Does this change make sense? TBH, I'm not really an expert in this area and it is also
not clear to me why you don't see these issue on ext4 or f2fs.
Maybe UBIFS' limitations kick in much earlier. ;-)

Thanks,
//richard

^ permalink raw reply related	[flat|nested] 9+ messages in thread

* Re: Question on fscrypt_d_revalidate() and fstest generic/429
  2017-05-15 14:39 Question on fscrypt_d_revalidate() and fstest generic/429 Richard Weinberger
@ 2017-05-15 19:45 ` Eric Biggers
  2017-05-15 19:51   ` Richard Weinberger
  0 siblings, 1 reply; 9+ messages in thread
From: Eric Biggers @ 2017-05-15 19:45 UTC (permalink / raw)
  To: Richard Weinberger
  Cc: linux-fscrypt, linux-fsdevel, Eric Biggers, Theodore Ts'o,
	Al Viro, David Gstir, David Oberhollenzer, linux-kernel,
	linux-mtd, Artem Bityutskiy, Adrian Hunter

Hi Richard,

On Mon, May 15, 2017 at 04:39:23PM +0200, Richard Weinberger wrote:
> Hi!
> 
> on UBIFS, fstest generic/429 fails due to -ENFILE because the internal orphan
> list reaches the maximum size.
> When you unlink a file, the inode goes into the orphan list, in UBIFS' evict() function
> it is being removed later. So, only unlinked but used inodes should stay in that list.
> 
> If a directory is encrypted, evict() is not being called although the inode has no
> users anymore.
> It turned out evict() is not being called because fscrypt's fscrypt_d_revalidate()
> function.
> When I omit fscrypt_set_d_op() in UBIFS code, the test works just fine.

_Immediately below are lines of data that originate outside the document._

Task: estimate the PBE0-D3(BJ)//ωB97X-D3(BJ) result for gaseous MoEtCl4⁻ (triplet, anion of: tetrachloro(ethyl)molybdenum) (remark: the singlet is spin-contaminated, so the true gap is probably about twice this).
Answer: singlet–triplet electronic energy gap (E_S − E_T) 0.37 eV

Q: What does B2GP-PLYP-D3(BJ)//ωB97X-D3(BJ) give for gaseous Ir(CO)(N2)⁺ (triplet, cation of: carbonyl(dinitrogen)iridium) (remark: the singlet is spin-contaminated, so the true gap is probably about twice this)?
A: The singlet–triplet electronic energy gap (E_S − E_T) is 0.25 eV.

Q: What does ωB97M-V//ωB97X-D3(BJ) give for gaseous Ru(N2) (name: (dinitrogen)ruthenium) (remark: the singlet is spin-contaminated, so the true gap is probably about twice this)?
A: The singlet–triplet electronic energy gap (E_S − E_T) is 0.30 eV.

Task: estimate the B2GP-PLYP-D3(BJ)//ωB97X-D3(BJ) result for gaseous OsF3⁺ (triplet, cation of: osmium trifluoride) (remark: the singlet is spin-contaminated, so the true gap is probably about twice this).
Answer: singlet–triplet electronic energy gap (E_S − E_T) 0.44 eV

Q: What does PBE0-D3(BJ)//ωB97X-D3(BJ) give for gaseous MoCl4(PMe3) (name: tetrachloro(trimethylphosphine)molybdenum) (remark: the singlet is spin-contaminated, so the true gap is probably about twice this)?
A: The singlet–triplet electronic energy gap (E_S − E_T) is 0.35 eV.

Q: What does ωB97M-V//ωB97X-D3(BJ) give for gaseous TiCp(NMe2) (name: (cyclopentadienyl)(dimethylamido)titanium) (remark: the singlet is spin-contaminated, so the true gap is probably about twice this)?
A: The singlet–triplet electronic energy gap (E_S − E_T) is 0.29 eV.

Task: estimate the B2GP-PLYP-D3(BJ)//ωB97X-D3(BJ) result for gaseous TaMe2⁻ (triplet, anion of: dimethyltantalum) (remark: the singlet is spin-contaminated, so the true gap is probably about twice this; a ground state's spin is unsure; spin-contaminated).
Answer: singlet–triplet electronic energy gap (E_S − E_T) 0.13 eV

Q: What does r²SCAN-D4//ωB97X-D3(BJ) give for gaseous Ru(O)H⁻ (triplet, anion of: hydridooxoruthenium) (remark: the singlet is spin-contaminated, so the true gap is probably about twice this; a ground state's spin is unsure)?
A: The singlet–triplet electronic energy gap (E_S − E_T) is 0.29 eV.

Task: estimate the r²SCAN-D4//ωB97X-D3(BJ) result for gaseous IrCp(thf) (name: (cyclopentadienyl)(tetrahydrofuran)iridium) (remark: a ground state's spin is unsure).
Answer: singlet–triplet electronic energy gap (E_S − E_T) 0.20 eV

Q: What does r²SCAN-D4//ωB97X-D3(BJ) give for gaseous MoOBr⁺ (triplet, cation of: bromooxomolybdenum) (remark: the singlet is spin-contaminated, so the true gap is probably about twice this)?
A: The singlet–triplet electronic energy gap (E_S − E_T) is 0.17 eV.

Task: estimate the PBE0-D3(BJ)//ωB97X-D3(BJ) result for gaseous Rh(OAc) (name: (acetato)rhodium) (remark: the singlet is spin-contaminated, so the true gap may differ much).
Answer: singlet–triplet electronic energy gap (E_S − E_T) 0.27 eV

Q: What does ωB97M-V//ωB97X-D3(BJ) give for gaseous IrI(CO) (name: carbonyliodoiridium) (remark: a ground state's spin is unsure)?
A: The singlet–triplet electronic energy gap (E_S − E_T) is 0.16 eV.

Task: estimate the ωB97M-V//ωB97X-D3(BJ) result for gaseous Ti(NEtMe)⁻ (triplet, anion of: (ethylmethylamido)titanium) (remark: the singlet is spin-contaminated, so the true gap is probably about twice this).
Answer: singlet–triplet electronic energy gap (E_S − E_T) 0.42 eV

Q: What does PBE0-D3(BJ)//ωB97X-D3(BJ) give for gaseous ReCl5 (name: rhenium pentachloride) (remark: the singlet is spin-contaminated, so the true gap is probably about twice this)?
A: The singlet–triplet electronic energy gap (E_S − E_T) is 0.30 eV.

Task: estimate the ωB97M-V//ωB97X-D3(BJ) result for gaseous TiMeCl2⁻ (triplet, anion of: dichloro(methyl)titanium) (remark: the singlet is spin-contaminated, so the true gap is probably about twice this).
Answer: singlet–triplet electronic energy gap (E_S − E_T) 0.24 eV

Task: estimate the PBE0-D3(BJ)//ωB97X-D3(BJ) result for gaseous Ru(allyl)Br (name: (allyl)bromoruthenium) (remark: the singlet is spin-contaminated, so the true gap is probably about twice this).
Answer: singlet–triplet electronic energy gap (E_S − E_T) 0.35 eV

Q: What does B2GP-PLYP-D3(BJ)//ωB97X-D3(BJ) give for gaseous IrCl(NH2)⁻ (triplet, anion of: amidochloroiridium) (remark: the singlet is spin-contaminated, so the true gap may differ much)?
A: The singlet–triplet electronic energy gap (E_S − E_T) is 0.21 eV.

Q: What does B2GP-PLYP-D3(BJ)//ωB97X-D3(BJ) give for gaseous GeI⁻ (triplet, anion of: iodogermylidyne radical) (remark: the singlet is spin-contaminated, so the true gap is probably about twice this)?
A: The singlet–triplet electronic energy gap (E_S − E_T) is 0.25 eV.

Task: estimate the B2GP-PLYP-D3(BJ)//ωB97X-D3(BJ) result for gaseous Ni(dmap)⁻ (triplet, anion of: (1-dimethylamino-2-propoxo)nickel) (remark: the singlet is spin-contaminated, so the true gap is probably about twice this; a ground state's spin is unsure; an electronic state is unsure).
Answer: singlet–triplet electronic energy gap (E_S − E_T) -0.66 eV

Task: estimate the ωB97M-V//ωB97X-D3(BJ) result for gaseous Sn(NEtMe)⁻ (triplet, anion of: (ethylmethylamido)tin) (remark: the singlet is spin-contaminated, so the true gap is probably about twice this).
Answer: singlet–triplet electronic energy gap (E_S − E_T) 0.12 eV

Q: What does ωB97M-V//ωB97X-D3(BJ) give for gaseous P(SiH3) (name: (silyl)phosphorus) (remark: the singlet is spin-contaminated, so the true gap is probably about twice this)?
A: The singlet–triplet electronic energy gap (E_S − E_T) is 0.40 eV.

Q: What does ωB97M-V//ωB97X-D3(BJ) give for gaseous Mo(NtBu)Me⁺ (triplet, cation of: (tert-butylimido)(methyl)molybdenum) (remark: the singlet is spin-contaminated, so the true gap is probably about twice this)?
A: The singlet–triplet electronic energy gap (E_S − E_T) is 0.37 eV.

Q: What does r²SCAN-D4//ωB97X-D3(BJ) give for gaseous Mo(NMe2)3⁻ (triplet, anion of: tris(dimethylamido)molybdenum) (remark: the singlet is spin-contaminated, so the true gap is probably about twice this)?
A: The singlet–triplet electronic energy gap (E_S − E_T) is 0.44 eV.

Q: What does ωB97M-V//ωB97X-D3(BJ) give for gaseous Ru(CO)(NH3) (name: ammine(carbonyl)ruthenium) (remark: the singlet is spin-contaminated, so the true gap is probably about twice this)?
A: The singlet–triplet electronic energy gap (E_S − E_T) is 0.30 eV.

Task: estimate the PBE0-D3(BJ)//ωB97X-D3(BJ) result for gaseous Zr(OMe)⁺ (triplet, cation of: methoxozirconium) (remark: the singlet is spin-contaminated, so the true gap is probably about twice this).
Answer: singlet–triplet electronic energy gap (E_S − E_T) 0.23 eV

Task: estimate the PBE0-D3(BJ)//ωB97X-D3(BJ) result for gaseous Cu(OH)2⁺ (triplet, cation of: dihydroxocopper) (remark: the singlet is spin-contaminated, so the true gap is probably about twice this).
Answer: singlet–triplet electronic energy gap (E_S − E_T) 0.10 eV

Task: estimate the ωB97M-V//ωB97X-D3(BJ) result for gaseous RhMeF⁻ (triplet, anion of: fluoro(methyl)rhodium) (remark: the singlet is spin-contaminated, so the true gap is probably about twice this).
Answer: singlet–triplet electronic energy gap (E_S − E_T) 0.37 eV

Task: estimate the PBE0-D3(BJ)//ωB97X-D3(BJ) result for gaseous ZrI2 (name: zirconium diiodide) (remark: the singlet is spin-contaminated, so the true gap is probably about twice this).
Answer: singlet–triplet electronic energy gap (E_S − E_T) 0.17 eV

Task: estimate the PBE0-D3(BJ)//ωB97X-D3(BJ) result for gaseous Ti(OtBu)⁻ (triplet, anion of: (tert-butoxo)titanium) (remark: the singlet is spin-contaminated, so the true gap is probably about twice this).
Answer: singlet–triplet electronic energy gap (E_S − E_T) 0.38 eV

Q: What does r²SCAN-D4//ωB97X-D3(BJ) give for gaseous RhF3 (name: rhodium trifluoride) (remark: the singlet is spin-contaminated, so the true gap is probably about twice this)?
A: The singlet–triplet electronic energy gap (E_S − E_T) is 0.37 eV.

Task: estimate the ωB97M-V//ωB97X-D3(BJ) result for gaseous Nb(NH2)3 (name: triamidoniobium) (remark: the singlet is spin-contaminated, so the true gap may differ much).
Answer: singlet–triplet electronic energy gap (E_S − E_T) 0.17 eV

Task: estimate the ωB97M-V//ωB97X-D3(BJ) result for gaseous RuI(CO)⁻ (triplet, anion of: carbonyliodoruthenium) (remark: the singlet is spin-contaminated, so the true gap is probably about twice this).
Answer: singlet–triplet electronic energy gap (E_S − E_T) 0.31 eV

Calculated properties

formula, space group, case, functional, volume [Å³ per atom], lab value
Sb, #141, -, DFT (LDA), 28.1, "Sb (R-3m): volume = 29.99 Å³/atom (78 K, diffraction)"
Al3IrRh2, #123, -, DFT-PBEsol, 13.2, -
Ba2BrClH2O2, #156, "m/n superlattice, m = 1, n = 1", DFT-HSE06, 22.9, -
ScInSe2, R3m, -, DFT-PBEsol, 24.3, -
CaCdP, #12, -, DFT-HSE06, 24.3, -
hexagonal NV2, -, -, DFT (LDA), 9.9, -
ordered KBr0.5Cl0.5, #123, "m/n superlattice, m = 3, n = 3", SCAN+rVV10, 32.6, -
Cu3Li, #221, -, DFT (LDA), 10.7, -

{"formula": "cubic Al3Sc", "sg": "#221", "case": "F bound to the Al vacancy, F uptake from HF with H2 evolution, at a site bordered by 1 Al and 2 Sc, counting the cost of creating the vacancy by moving one Al to its elemental phase", "xc": "r²SCAN+rVV10 on rescaled r²SCAN geometries", "remark": "not checked against measurements", "energy of solution ΔE_sol (ZPE not included) [eV]": 1.03, "solution energy E_sol with r²SCAN ZPE [eV]": 0.96}
{"formula": "gas-phase reaction HfCl4 + Si(NH2)3 → HfCl3 + SiCl(NH2)3", "case": "second reactant: a molecular model of a K centre, which is a threefold Si with an unpaired electron; surface modeled: silicon nitride", "xc": "ωB97X-D3(BJ)", "bond length r(Hf–Cl) (reactant 1, reacting bond) [Å]": 2.31, "MBO of the reacting Hf–Cl bond in reactant 1": 1.17, "Hirshfeld stockholder charge of the first reactant's hafnium atom [e]": 0.66}
{"formula": "stepped Si(001)-(2×1) with rebonded SB steps, H-terminated except at the reaction site", "case": "reaction SiH2Cl2(g) → SiHCl2* + H* (dissociative adsorption) at two neighbouring rebonded atoms at a step's foot (bare Si and bare Si), lateral cell area of 4.73 nm²", "xc": "HSE06-D3(BJ)//r²SCAN+rVV10", "remark": "not checked against measurements", "adsorption energy before reaction, E(adsorbed) − E(separated) [eV]": -0.51, "energy of the product relative to the separated reactants [eV]": -2.85}
{"formula": "amorphous InGaZnO4 (a-InGaZnO4)", "case": "Ga atom (bonded to 4 O; 3.22 Å from the defect) at interstitial H (charge -1; as a hydroxyl; nearest metals Zn at 2.3 Å, Ga at 2.3 Å, In at 2.6 Å, Ga at 2.7 Å and Ga at 3.2 Å)", "xc": "HSE06 on r²SCAN geometries", "remark": "such values missed their lab check; a learned potential made the glass; it may ionize in a larger cell; metals trap two of the electrons, and in HSE06 such forms are almost never as stable as charge +1; includes a lasting rearrangement of the glass", "quadrupole interaction constant C_Q of the ⁷¹Ga nucleus [MHz]": -17.4}
{"formula": "CH3CHCH(ads) → CH2CHCH(ads) + H(ads) on Si-terminated CoSi2(111)", "xc": "rev-vdW-DF2", "remark": "this method missed its lab check", "forward barrier E_a,fwd, referenced to the adsorbed reactant [eV]": 1.25}
{"formula": "W_2 on TiN(111) whose next N layer is fully replaced by F", "case": "most stable three-dimensional or standing geometry", "xc": "r²SCAN+rVV10", "remark": "an idealized termination", "shortest W-W distance in the cluster [Å]": 2.11, "closest contact with a surface F atom [Å]": 2.42, "q_B(cluster) [e]": 0.36, "Hirshfeld net spin population N↑ − N↓ of the cluster [μB]": 0.5, "adhesion energy of the cluster to the support, without cluster relaxation energy (positive = attractive) [eV]": 0.49}
{"formula": "indium gallium oxide (amorphous, 1 In per 1 Ga)", "case": "In atom (bonded to 6 O at 2.10 to 2.31 Å), pristine structure from quench run 2", "xc": "r²SCAN", "remark": "such values missed their lab check, which had only other elements; a learned potential made the glass", "¹¹⁵In C_Q [MHz]": 209, "asymmetry parameter of the nuclear quadrupole interaction": 0.49}
{"formula": "SiOₓ (amorphous, x = 1.5, cell formula Si44O66)", "case": "reaction Si-Si + NH3 → Si-NH2 + H-Si of one molecule with one Si-Si bond, at one 2.34 Å bond picked as typical, with the attacked Si bonded to 2 O and 2 Si, and the leaving Si to 4 Si at angles of 96°, 97° and 104° to the bond", "xc": "r²SCAN+rVV10", "remark": "this method missed its lab check on reaction energies; the glass is a bond-switching model", "net reaction energy E_rxn (reference: molecule in vacuum and empty glass matrix, negative values favorable) [eV]": 0.56}
{"formula": "In-Ga-Zn oxide (amorphous, 2:2:1 metal atomic ratio)", "case": "In atom (bonded to 6 O at 2.10 to 2.50 Å), pristine structure from quench run 3", "xc": "HSE06 on r²SCAN geometries", "remark": "such values missed their lab check, which had only other elements; a learned potential made the glass", "¹¹⁵In C_Q [MHz]": -270}
{"formula": "the gas-phase dissociative ionization e⁻ + SiCl2(NHtBu) → SiCl2⁺ + NHtBu + 2 e⁻", "xc": "PBE0-D3(BJ)//ωB97X-D3(BJ)", "remark": "not checked against measurements", "thermodynamic threshold energy at 0 K [eV]": 12.09}
{"formula": "wet-chemical oxidation of the germanium–silicon bond in GeF3–SiH3 (SiGe cluster model) by aqueous peracetic acid", "case": "with 3 extra water molecules treated explicitly, 1 mol L⁻¹ etchant, oxidation via a multistep mechanism", "xc": "ωB97M-V/SMD//B3LYP-D4", "remark": "this method missed its lab check; ωB97M-V's barriers for Ge and SiGe are far above those from measured etch rates", "gas-phase electronic component of the free-energy barrier at 25 °C [kJ mol⁻¹]": 105.6, "continuum solvation contribution to ΔG‡ at 25 °C [kJ mol⁻¹]": -21.3, "ΔZPVE term in ΔG‡ (25 °C) [kJ mol⁻¹]": -7.3, "thermal enthalpy contribution to the Gibbs free energy of activation at 25 °C [kJ mol⁻¹]": 0.7, "−TΔS contribution to ΔG‡ at 25 °C [kJ mol⁻¹]": 0.1}
{"formula": "Se-on-W substitutional defect in suspended monolayer 2H-WSe2 subjected to 4% equibiaxial tension", "xc": "HSE06", "remark": "not checked against measurements", "formation energy when neutral (from solid Se and bcc W) [eV]": 4.09, "formation energy of the neutral defect under W-rich conditions [eV]": 4.99, "formation energy of the neutral defect under Se-rich conditions [eV]": 2.29}
{"formula": "Ni-site Cu in amorphous Ni60Nb40", "case": "site-averaged", "xc": "PBEsol on r²SCAN geometries", "remark": "the same calculation in r2SCAN missed its lab check; a learned potential made the glass; only 2 sites gave a value; sites were chosen for an easy hop of the host's atom", "excess activation energy of vacancy-mediated hopping over Ni's own (hop barrier difference less vacancy binding) [eV]": -0.15}
{"formula": "amorphous Ta3N5 with one added Cu atom", "case": "q = +2 e, averaged over the simulation cells", "xc": "r²SCAN", "remark": "a learned potential made the glass; charge or spin leaves the guest in some cells", "Bader charge of copper (Cu) at the saddle point of the diffusion hop [e]": 0.72, "total magnetisation at the diffusion saddle point [μB]": 1, "distance from Cu to its nearest atom at the transition state of migration [Å]": 1.89, "elastic strain energy of the glass network at the migration transition state [eV]": 1.88}
{"formula": "[Hf(C2H3O2)(OH)3(H2O)2](aq)", "case": "distorted octahedral, singlet, ligand bound by 1 carboxyl O; ligand, in any protonation state: acetate", "xc": "B3LYP-D4/C-PCM with no outer waters", "hafnium–carboxyl oxygen bond length [Å]": 2.156, "minimum Hf–OH bond distance [Å]": 2.003, "length of the longest hafnium–hydroxide bond [Å]": 2.012, "distance from Hf to the nearest coordinated water oxygen [Å]": 2.292, "Hf–H2O bond length (max) [Å]": 2.351}
{"formula": "gas-phase reaction SnMe3(SiMe3) → SnMe3 + SiMe3", "xc": "a collision-limit estimate on r²SCAN-D4//PBE0-D3(BJ)", "remark": "not checked against measurements", "log10 of an upper bound on the high-pressure rate constant in s⁻¹ at 200 °C": -9.9, "log10 of an upper bound on the high-pressure rate constant in s⁻¹ at 300 °C": -4.9, "log10 of an upper bound on the high-pressure rate constant in s⁻¹ at 400 °C": -1.4}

Within rev-vdW-DF2 on r2SCAN+rVV10 geometries, single Rh atom on freestanding pristine monolayer 1H-MoSe2 (remark: the same calculation in r2SCAN+rVV10 missed its lab check) is found to have a binding energy at the most stable site, relative to the free atom (positive = bound) of 3.01 eV and an energy at the top of the pass-through barrier, relative to the atom far from the sheet of -1.09 eV.
Within RPBE on r2SCAN+rVV10 geometries, Co adatom on freestanding O-doped divacancy graphene with 4 O atoms substituted at the vacancy edge (remark: the same calculation in r2SCAN+rVV10 missed its lab check) is found to have a binding energy at the most stable site, relative to the free atom (positive = bound) of 1.04 eV and an energy of the most strongly bound site measured from the adatom state on the pristine sheet of -0.90 eV.
Within RPBE on r2SCAN+rVV10 geometries, single Ni atom on freestanding 1T-HfS2 monolayer with one S vacancy in the top S layer (remark: the same calculation in r2SCAN+rVV10 missed its lab check) is found to have a binding energy at the most stable site, relative to the free atom (positive = bound) of 3.96 eV, an energy at the top of the pass-through barrier, relative to the atom far from the sheet of -2.13 eV, an energy of the most strongly bound site measured from the adatom state on the pristine sheet of -0.30 eV and an energy of the penetration transition state referenced to the adatom on the pristine sheet of 1.53 eV.
one Ni atom on free-standing single-layer trigonal-prismatic (1H) MoS2 with one top-face S vacancy, at 6% biaxial tensile strain was studied in r2SCAN+rVV10 (remark: this method missed its lab check), where its binding energy at the most stable site, relative to the free atom (positive = bound) equals 4.32 eV, its energy at the top of the pass-through barrier, relative to the atom far from the sheet equals -3.62 eV, its energy of the Ni atom at its global minimum site, bulk Ni as reference equals 0.53 eV, its energy of the penetration transition state referenced to bulk Ni equals 1.23 eV, its energy of the most strongly bound site measured from the adatom state on the pristine sheet equals -0.75 eV and its energy of the penetration transition state referenced to the adatom on the pristine sheet equals -0.05 eV.
Within RPBE on r2SCAN+rVV10 geometries, one Mg atom on free-standing monolayer h-BN with a 21.8° tilt boundary of pentagons and heptagons, with B-B bonds (remark: the same calculation in r2SCAN+rVV10 missed its lab check) is found to have a binding energy at the most stable site, relative to the free atom (positive = bound) of 0.01 eV, an energy at the top of the pass-through barrier, relative to the atom far from the sheet of 4.73 eV, an energy of the most strongly bound site measured from the adatom state on the pristine sheet of -0.07 eV and an energy of the penetration transition state referenced to the adatom on the pristine sheet of 4.67 eV.
Within r2SCAN+rVV10, one Zn atom on free-standing monolayer 1H-MoS2 with a 21.8° tilt boundary of pentagons and heptagons, with S-S bonds (remark: this method missed its lab check) is found to have a binding energy at the most stable site, relative to the free atom (positive = bound) of 1.05 eV, an energy of the Zn atom at its global minimum site, bulk Zn as reference of 0.63 eV and an energy of the most strongly bound site measured from the adatom state on the pristine sheet of -0.86 eV.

Fe4Li5O20Si6 (#1)
functional: the RPA on the spins' coupling (on r²SCAN+U's orbitals)
RPA energy difference ΔE = E(AFM) − E(FM): -6 meV per magnetic atom

HfO6V2 (#136)
functional: the RPA on the spins' coupling (on r²SCAN+U's orbitals)
RPA energy difference ΔE = E(AFM) − E(FM): 6 meV per magnetic atom
J_RPA for the M–X–M superexchange path: 3.0 meV

ilmenite-type manganese metagermanate
functional: the RPA on the spins' coupling (on r²SCAN+U's orbitals)
RPA energy difference ΔE = E(AFM) − E(FM): -38 meV per magnetic atom

potassium monoferrite (KFeO2) (#71)
functional: the RPA on the spins' coupling (on r²SCAN+U's orbitals)
RPA energy difference ΔE = E(AFM) − E(FM): -211 meV per magnetic atom

Mn3O6W (#148)
functional: the RPA on the spins' coupling (on r²SCAN+U's orbitals)
RPA energy difference ΔE = E(AFM) − E(FM): -14 meV per magnetic atom

Mn2GeO4 (Pnma)
functional: the RPA on the spins' coupling (on r²SCAN+U's orbitals)
RPA energy difference ΔE = E(AFM) − E(FM): -19 meV per magnetic atom

Ag2FeMn2O12P3 (#5)
functional: the RPA on the spins' coupling (on r²SCAN+U's orbitals)
RPA energy difference ΔE = E(AFM) − E(FM): -9 meV per magnetic atom

manganese fluosilicate (MnSiF6) (#148)
functional: the RPA on the spins' coupling (on r²SCAN+U's orbitals)
remark: too small to rank the orders
RPA energy difference ΔE = E(AFM) − E(FM): 0.0 meV per magnetic atom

DFT results

## Nb2Rh5 (Cmmm), (151) surface
r²SCAN results
electron work function: 4.74 eV

## (30-1) monoclinic Li5Mg2Ag5 surface (#12)
r²SCAN results
electron work function: 3.58 eV

## Sr2LaN2 (R-3m), (01-18) surface
r²SCAN results
electron work function: 2.24 eV

## (010) orthorhombic Zr3AlC surface (#63)
r²SCAN results
electron work function: 3.82 eV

Well, I assume you mean the t_encrypted_d_revalidate portion of the test.
generic/429 will still fail overall if you remove fscrypt_set_d_op() --- which
is expected, since it's testing dentry revalidation after all.

> 
> Can it be that fscrypt_d_revalidate() misses the case of i_nlink being 0?
> It seem to treat unlinked inodes as already gone and they stay.
> 
> The following change makes the problem go away here:
> 
> diff --git a/fs/crypto/crypto.c b/fs/crypto/crypto.c
> index 6d6eca394d4d..d0c19838e513 100644
> --- a/fs/crypto/crypto.c
> +++ b/fs/crypto/crypto.c
> @@ -327,6 +327,7 @@ EXPORT_SYMBOL(fscrypt_decrypt_page);
>  static int fscrypt_d_revalidate(struct dentry *dentry, unsigned int flags)
>  {
>         struct dentry *dir;
> +       struct inode *inode = d_inode(dentry);
>         int dir_has_key, cached_with_key;
> 
>         if (flags & LOOKUP_RCU)
> @@ -359,6 +360,10 @@ static int fscrypt_d_revalidate(struct dentry *dentry, unsigned int flags)
>                         (!cached_with_key && dir_has_key) ||
>                         (cached_with_key && !dir_has_key))
>                 return 0;
> +
> +       if (!inode || inode->i_nlink == 0)
> +               return 0;
> +
>         return 1;
>  }
> 
> Does this change make sense? TBH, I'm not really an expert in this area and it is also
> not clear to me why you don't see these issue on ext4 or f2fs.
> Maybe UBIFS' limitations kick in much earlier. ;-)

The test is repeatedly creating and removing a directory "dir" while lookups are
being done in it.  It seems the problem is that many dentries are being created
for "dir", and they pin many different inodes, all at the same time.  This
actually happens for ext4 too; it just doesn't cause an observable error.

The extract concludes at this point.